OK, I figured it out.

On Mon November 5 2007 06:00, Carlos E. R. wrote:
> The Monday 2007-11-05 at 02:24 -0600, Carlos F Lange wrote:
> >> I can't fire up Yast from kde, using kdesu I presume. I can "su"
> >> to root on any console or xterm, and using gnome - but not kdesu
> >> in kde.
> >
> > It seems to be just kdesu. Kwallet for root also requires the
> > password in a separate window and it is working fine.
>
> I got an off-list reply suggesting to try typing our user's password
> instead of root's - it worked for him once in 10.2, he says.

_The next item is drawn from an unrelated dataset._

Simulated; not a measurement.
{"material": "amorphous SiO₂/largely crystalline HfO₂ with an oxide layer of 75% Nb and 25% Al", "family": "dipole layers between amorphous silica and largely crystalline hafnia", "design": {"dopant": "Nb", "codopant": "Al", "share": 25}, "added_cations_1e14_per_cm2": {"Al": 1.81, "Nb": 5.44}, "method": "Learned potentials made this structure. NEP89 quenched the two films, and PET-MAD relaxed them, and then, with every mass set to 25 u, melted the middle of the stack at 5000 K, held it at 3200 K for 4.5 ps, cooled it to 1400 K in 9 ps and then to 100 K, and relaxed it. r²SCAN at 500 eV (PAW, Γ point, dipole correction) then relaxed it for up to 12 steps, towards 0.12 eV/Å. Atoms tagged 0 stayed where the potentials put them, and those tagged 2 moved as one body. The undoped stacks' and crystalline oxides' values were calculated beforehand in the DFT code, with the same PAW files. A threshold shift is the vacuum step of a blank, which is the same stack with a layer of HfO₂, less this stack's.", "check_against_measurements": "This method missed its check: for six elements, differences between mean shifts were 0.32 V off, where 0.25 was allowed and predicting no change gives 0.44. That supports a large change's direction, and not its size. The other quantities are unchecked. Measured with Al alone, in other stacks: +40 mV for each 10¹⁴/cm² (Suarez-Segovia et al., IEEE Electron Device Letters), and +0.12 V for 0.56 nm of its oxide (Zheng et al., IEEE Transactions on Electron Devices, 2022). No measured shift was compared for Nb.", "limits": "There is no silicon channel, gate metal or fixed charge, and the layer was put at the interface by hand. The potentials have no explicit long-range electrostatics. PET-MAD's energies favour large dipoles more than r²SCAN's do, so it probably exaggerates differences between layers. The slab's free faces can set its gap. The melt's height is fixed by an assumed volume for each oxide, which the added thickness mostly repeats.", "note": "This is one small glass. Its step scatters from glass to glass by 0.6 to 1.2 V, depending on the layer, so only the mean of many is a prediction. A state's shares are as the DFT code divides it among the atoms, and another division would give other shares.", "zero_of_the_shifts": "The blank only adds HfO₂ to HfO₂, which should shift nothing, yet its vacuum step lies 0.26 ± 0.05 V from that of the stack with no layer, for an unknown cause. So the zero of these shifts is unsure by about that much, and those from the blank were mostly more negative than the measured ones. This layer's mean shift is negative from the blank and positive from the stack with no layer, so the calculation doesn't show which way it moves a threshold.", "threshold_shift_of_all_cells_V": {"mean": -0.023, "standard_error": 0.067, "cells": 127, "mean_from_the_stack_with_no_layer": 0.238}, "r2SCAN": {"vacuum_step_hafnia_less_silica_eV": -1.726, "slab_gap_eV": 3.565, "highest_filled_state_shares": {"O": 0.95, "Si": 0.02, "Hf": 0.02, "Nb": 0.02, "Al": 0.0}, "lowest_empty_state_shares": {"O": 0.3, "Si": 0.0, "Hf": 0.04, "Nb": 0.65, "Al": 0.0}, "threshold_shift_V": 0.758, "largest_force_left_eV_per_angstrom": 0.115, "dopants": {"Al": {"effective_coordination_number": 4.83, "oxygen_bond_angstrom": 1.841, "share_of_its_oxygens_on_Si": 0.2, "share_of_its_oxygens_on_Hf": 0.6}, "Nb": {"effective_coordination_number": 4.58, "oxygen_bond_angstrom": 1.91, "share_of_its_oxygens_on_Si": 0.29, "share_of_its_oxygens_on_Hf": 0.61}}, "Si_O_Si_bridges": 43, "oxygens_on_one_Si": 10, "O_O_bonds": 0}, "structure_from_the_learned_potentials": {"cell_angstrom": [10.5, 10.5, 30.0], "elements": "O O O Si O O Si O O Si Si Si O O Si Si O Si O Si O Si Si Si O O Si O Si O O O Si Si O O Si O O Si O O Si O O O O O O O O O O Si O Si Si O O Si O O O O O O O O Si O O O O Hf Hf O O O O O O O O Hf Hf O O Hf O O O Hf O O O O Hf Hf O O O O Hf O Hf O O O Hf O Hf Hf O O O O O Hf Hf Hf O O O Hf Hf O O Hf O Hf O O O Hf O Hf O O O O Hf O Hf O O Nb Nb O O Nb O O O O O O O Nb O Al O Nb O O Al O O O O Nb", "tags": "01101111001111000100001000001101110101111011110100001100111001111000101021211221222121121211111111222211122221221211122112212211122222112112221111111111111111111111111111", "positions_angstrom": [[9.99, 1.163, 5.676], [6.97, 0.59, 11.561], [6.19, 1.249, 14.15], [6.334, 0.602, 7.465], [0.017, 8.335, 9.569], [9.385, 5.633, 14.513], [8.873, 4.069, 14.61], [9.029, 1.084, 10.05], [8.33, 4.993, 8.168], [7.31, 4.896, 9.432], [10.477, 1.555, 9.526], [3.672, 7.566, 9.619], [0.992, 0.289, 9.761], [3.002, 2.528, 10.792], [10.016, 8.405, 8.056], [2.273, 7.023, 7.286], [2.165, 5.665, 6.387], [9.646, 6.741, 13.303], [5.89, 4.426, 8.752], [10.462, 2.546, 6.465], [2.137, 4.033, 8.457], [7.879, 7.685, 6.242], [5.243, 6.854, 12.14], [8.198, 4.75, 6.551], [9.816, 9.944, 7.555], [5.176, 10.099, 6.913], [4.969, 8.501, 7.135], [7.59, 0.715, 6.447], [6.969, 4.095, 12.125], [7.455, 6.43, 10.042], [8.616, 7.689, 7.68], [6.123, 5.467, 12.268], [1.397, 5.236, 12.434], [1.14, 9.254, 10.278], [2.608, 6.528, 8.81], [7.657, 3.932, 10.653], [9.007, 10.452, 6.23], [10.033, 3.023, 15.139], [2.013, 4.912, 10.975], [7.772, 0.081, 10.251], [4.442, 0.797, 12.174], [3.49, 7.952, 6.691], [7.628, 7.673, 11.086], [8.4, 7.276, 12.465], [0.536, 2.841, 10.329], [5.888, 2.917, 12.24], [8.546, 9.016, 5.478], [0.09, 6.148, 12.156], [6.987, 0.029, 8.83], [0.841, 7.789, 7.335], [8.214, 6.169, 5.708], [1.482, 3.083, 6.104], [4.172, 6.734, 10.9], [5.919, 1.33, 12.541], [6.249, 7.796, 6.397], [5.566, 3.624, 7.353], [1.958, 3.592, 10.055], [6.168, 8.074, 11.611], [0.702, 8.978, 11.821], [2.477, 4.132, 6.872], [10.492, 2.224, 8.047], [8.204, 3.839, 13.139], [8.233, 9.048, 10.485], [2.686, 8.815, 10.033], [0.702, 6.076, 16.939], [5.664, 2.043, 7.665], [4.088, 3.887, 6.724], [4.992, 8.235, 8.724], [3.112, 1.72, 12.213], [6.736, 4.058, 6.304], [0.872, 3.886, 13.169], [9.41, 3.754, 6.121], [3.529, 0.484, 22.508], [8.923, 0.56, 20.394], [2.116, 5.741, 22.993], [5.67, 9.024, 17.32], [1.444, 1.622, 15.937], [8.737, 2.242, 24.472], [8.739, 9.238, 24.473], [2.439, 4.005, 18.692], [1.001, 0.492, 22.707], [6.252, 3.993, 22.708], [0.679, 9.242, 24.519], [6.335, 5.698, 19.281], [10.033, 0.491, 24.1], [5.793, 1.711, 17.354], [1.897, 0.681, 12.584], [2.117, 9.241, 22.993], [3.548, 6.754, 16.055], [8.738, 5.743, 24.475], [5.293, 0.152, 19.663], [10.012, 0.95, 16.148], [7.57, 2.17, 20.855], [10.234, 0.12, 14.333], [7.649, 9.277, 20.878], [4.735, 2.329, 20.593], [1.057, 5.773, 18.952], [8.994, 4.07, 20.385], [8.78, 7.486, 22.515], [3.487, 9.239, 24.466], [8.781, 0.487, 22.516], [0.678, 2.242, 24.52], [0.946, 9.59, 18.604], [4.845, 5.758, 20.631], [4.037, 4.754, 17.0], [6.253, 0.494, 22.707], [3.527, 3.988, 22.509], [0.999, 3.991, 22.705], [4.78, 7.491, 24.094], [8.513, 7.202, 16.64], [7.369, 9.242, 23.0], [2.115, 2.242, 22.992], [10.378, 4.035, 18.804], [5.926, 2.242, 24.521], [2.297, 5.76, 20.874], [7.676, 5.774, 20.896], [10.106, 2.25, 20.596], [4.78, 0.49, 24.093], [10.033, 3.991, 24.099], [1.05, 2.404, 19.178], [2.271, 2.345, 20.856], [1.002, 7.49, 22.706], [6.254, 7.493, 22.709], [3.673, 4.079, 20.388], [4.78, 3.991, 24.094], [5.927, 5.741, 24.522], [0.122, 7.656, 18.804], [6.215, 2.195, 19.248], [7.477, 3.974, 19.041], [7.367, 2.242, 22.999], [3.485, 2.239, 24.463], [3.487, 5.742, 24.464], [0.68, 5.74, 24.519], [10.032, 7.49, 24.099], [0.001, 9.412, 16.773], [9.095, 7.614, 20.386], [3.529, 7.487, 22.508], [2.658, 9.106, 20.73], [2.674, 9.018, 17.612], [8.778, 3.99, 22.516], [7.368, 5.742, 23.001], [5.927, 9.244, 24.521], [3.516, 0.508, 20.447], [2.99, 6.716, 18.776], [2.38, 4.282, 15.864], [1.664, 3.082, 14.748], [10.157, 7.478, 16.289], [2.248, 0.706, 18.929], [2.327, 6.022, 13.452], [4.089, 7.862, 17.562], [4.694, 7.279, 13.552], [3.128, 2.621, 13.581], [7.552, 7.547, 19.034], [7.621, 0.352, 18.837], [5.404, 6.215, 17.572], [5.059, 3.668, 15.822], [10.201, 9.501, 20.326], [6.49, 9.248, 18.992], [10.325, 7.892, 14.267], [3.573, 7.243, 20.576], [5.012, 3.991, 18.741], [6.5, 2.293, 15.742], [2.39, 8.785, 14.407], [4.943, 8.077, 19.564], [3.199, 7.187, 14.353], [7.64, 3.858, 15.638], [10.119, 5.836, 20.477], [8.106, 1.309, 16.141], [10.314, 0.928, 18.322], [1.098, 9.715, 13.489]]}, "structure_after_r2SCAN": {"cell_angstrom": [10.5, 10.5, 30.0], "elements": "O O O Si O O Si O O Si Si Si O O Si Si O Si O Si O Si Si Si O O Si O Si O O O Si Si O O Si O O Si O O Si O O O O O O O O O O Si O Si Si O O Si O O O O O O O O Si O O O O Hf Hf O O O O O O O O Hf Hf O O Hf O O O Hf O O O O Hf Hf O O O O Hf O Hf O O O Hf O Hf Hf O O O O O Hf Hf Hf O O O Hf Hf O O Hf O Hf O O O Hf O Hf O O O O Hf O Hf O O Nb Nb O O Nb O O O O O O O Nb O Al O Nb O O Al O O O O Nb", "tags": "01101111001111000100001000001101110101111011110100001100111001111000101021211221222121121211111111222211122221221211122112212211122222112112221111111111111111111111111111", "positions_angstrom": [[9.99, 1.163, 5.676], [6.928, 0.59, 11.538], [6.03, 1.37, 14.046], [6.334, 0.602, 7.465], [0.016, 8.349, 9.569], [9.3, 5.657, 14.369], [8.779, 4.14, 14.6], [9.025, 1.088, 10.06], [8.33, 4.993, 8.168], [7.31, 4.896, 9.432], [10.467, 1.572, 9.528], [3.666, 7.576, 9.603], [0.999, 0.318, 9.742], [2.978, 2.566, 10.727], [10.016, 8.405, 8.056], [2.273, 7.023, 7.286], [2.165, 5.665, 6.387], [9.606, 6.814, 13.253], [5.89, 4.426, 8.752], [10.462, 2.546, 6.465], [2.137, 4.033, 8.457], [7.879, 7.685, 6.242], [5.208, 6.878, 12.115], [8.198, 4.75, 6.551], [9.816, 9.944, 7.555], [5.176, 10.099, 6.913], [4.969, 8.501, 7.135], [7.59, 0.715, 6.447], [6.864, 4.085, 12.095], [7.428, 6.444, 10.02], [8.616, 7.689, 7.68], [6.07, 5.481, 12.264], [1.334, 5.318, 12.355], [1.147, 9.282, 10.243], [2.608, 6.528, 8.81], [7.682, 3.979, 10.685], [9.007, 10.452, 6.23], [9.98, 3.108, 15.065], [1.964, 4.96, 10.919], [7.763, 0.088, 10.246], [4.346, 0.787, 12.084], [3.49, 7.952, 6.691], [7.59, 7.693, 11.055], [8.334, 7.335, 12.454], [0.502, 2.867, 10.331], [5.763, 2.92, 12.024], [8.546, 9.016, 5.478], [0.044, 6.252, 12.081], [6.987, 0.029, 8.83], [0.841, 7.789, 7.335], [8.214, 6.169, 5.708], [1.482, 3.083, 6.104], [4.134, 6.738, 10.89], [5.821, 1.353, 12.432], [6.249, 7.796, 6.397], [5.566, 3.624, 7.353], [1.918, 3.622, 10.031], [6.125, 8.09, 11.562], [0.725, 9.045, 11.798], [2.477, 4.132, 6.872], [10.492, 2.224, 8.047], [7.956, 3.714, 13.242], [8.228, 9.059, 10.474], [2.686, 8.834, 10.001], [0.674, 6.234, 16.78], [5.664, 2.043, 7.665], [4.088, 3.887, 6.724], [4.992, 8.235, 8.724], [3.065, 1.776, 12.148], [6.736, 4.058, 6.304], [0.796, 3.963, 13.076], [9.41, 3.754, 6.121], [3.441, 0.789, 22.29], [8.844, 0.844, 20.162], [2.029, 6.045, 22.775], [5.558, 9.3, 17.116], [1.384, 1.587, 15.656], [8.649, 2.547, 24.254], [8.651, 9.543, 24.255], [2.324, 4.293, 18.549], [0.914, 0.796, 22.489], [6.165, 4.297, 22.49], [0.592, 9.546, 24.301], [6.253, 5.983, 19.056], [9.945, 0.795, 23.882], [5.638, 1.988, 17.151], [1.781, 0.841, 12.572], [2.03, 9.545, 22.775], [3.397, 6.92, 15.929], [8.65, 6.047, 24.257], [5.188, 0.458, 19.447], [9.882, 1.098, 15.956], [7.49, 2.458, 20.636], [10.011, 0.168, 14.186], [7.545, 9.575, 20.653], [4.654, 2.63, 20.39], [0.982, 6.028, 18.778], [8.898, 4.353, 20.177], [8.693, 7.79, 22.297], [3.4, 9.543, 24.248], [8.693, 0.791, 22.298], [0.591, 2.546, 24.302], [0.891, 9.867, 18.443], [4.759, 6.058, 20.402], [4.023, 4.974, 16.728], [6.166, 0.798, 22.489], [3.44, 4.293, 22.291], [0.912, 4.295, 22.487], [4.693, 7.795, 23.876], [8.485, 7.305, 16.494], [7.281, 9.546, 22.782], [2.028, 2.546, 22.774], [10.265, 4.304, 18.625], [5.839, 2.546, 24.303], [2.214, 6.049, 20.681], [7.586, 6.083, 20.673], [10.022, 2.533, 20.428], [4.692, 0.794, 23.875], [9.945, 4.295, 23.881], [0.941, 2.686, 19.002], [2.188, 2.632, 20.654], [0.914, 7.795, 22.488], [6.166, 7.797, 22.491], [3.591, 4.375, 20.176], [4.693, 4.295, 23.876], [5.84, 6.045, 24.304], [0.022, 7.906, 18.542], [6.122, 2.479, 19.043], [7.382, 4.258, 18.843], [7.28, 2.547, 22.781], [3.398, 2.544, 24.245], [3.4, 6.047, 24.246], [0.593, 6.044, 24.301], [9.945, 7.795, 23.88], [-0.096, 9.647, 16.657], [8.989, 7.889, 20.168], [3.442, 7.791, 22.29], [2.536, 9.422, 20.498], [2.585, 9.296, 17.383], [8.69, 4.294, 22.298], [7.28, 6.046, 22.783], [5.839, 9.548, 24.302], [3.425, 0.821, 20.232], [2.88, 7.067, 18.631], [2.33, 4.289, 15.79], [1.625, 3.133, 14.608], [10.125, 7.681, 16.25], [2.164, 1.013, 18.71], [2.271, 6.098, 13.372], [3.987, 8.124, 17.36], [4.653, 7.341, 13.516], [3.131, 2.726, 13.48], [7.452, 7.844, 18.812], [7.511, 0.652, 18.626], [5.318, 6.512, 17.37], [5.071, 3.985, 15.513], [10.096, 9.746, 20.126], [6.381, 9.541, 18.781], [10.295, 7.962, 14.216], [3.485, 7.536, 20.362], [4.922, 4.271, 18.516], [6.424, 2.486, 15.565], [2.324, 8.921, 14.318], [4.847, 8.392, 19.37], [3.105, 7.323, 14.216], [7.643, 4.005, 15.74], [10.025, 6.128, 20.28], [7.965, 1.416, 15.941], [10.203, 1.184, 18.181], [0.995, 9.848, 13.441]]}, "run_times": ["melt and quench of 2 cells with the learned potential PET-MAD, 64 runs (170 atoms): 2,141 to 6,332 s each on 4 vCPUs (AMD EPYC, Intel Xeon).", "r²SCAN relaxation, 128 runs (170 atoms): 119 to 1,205 s each on 16 vCPUs (AMD EPYC, Intel Xeon).", "HSE06 single point, 4 runs (170 atoms): 407 to 812 s each on 16 vCPUs (AMD EPYC)."]}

Yes, the user psasword works.

> I can't try that at the moment, as I'm right now running gnome.
>
> >> I can't say since when, as I updated to 10.3 last Saturday.
> >
> > It must be in last few days. I didn't use my laptop wit 10.3 for a
> > couple of days and when I ran it on Saturday the problem was there.
>
> And you updated something? In my case, everything was updated on
> Saturday, so I don't know how it behaved previously. I think the RC3
> didn't have this problem, though, but it's not the first time it
> happens.

I was able to trace it back to a change in sudoers.
I found through these bug reports:
https://bugzilla.novell.com/show_bug.cgi?id=216796
https://bugzilla.novell.com/show_bug.cgi?id=336204
that kdesu now uses sudo to interpret passwords and that is why, if you 
don't change the default in /etc/sudoers to "timestamp_timeout = 0", 
you can fire-up Yast2 without typing a password within 5 minutes of 
entering the password once.

In my case I changed sudoers to give myself full administrator control 
with sudo (and to time out immediately) and to ask for the user 
password instead of the root password ("Defaults:ADMIN_USERS 
authenticate", while previously defining the ADMIN_USERS list)
and from that moment on, kdesu started accepting only my user password.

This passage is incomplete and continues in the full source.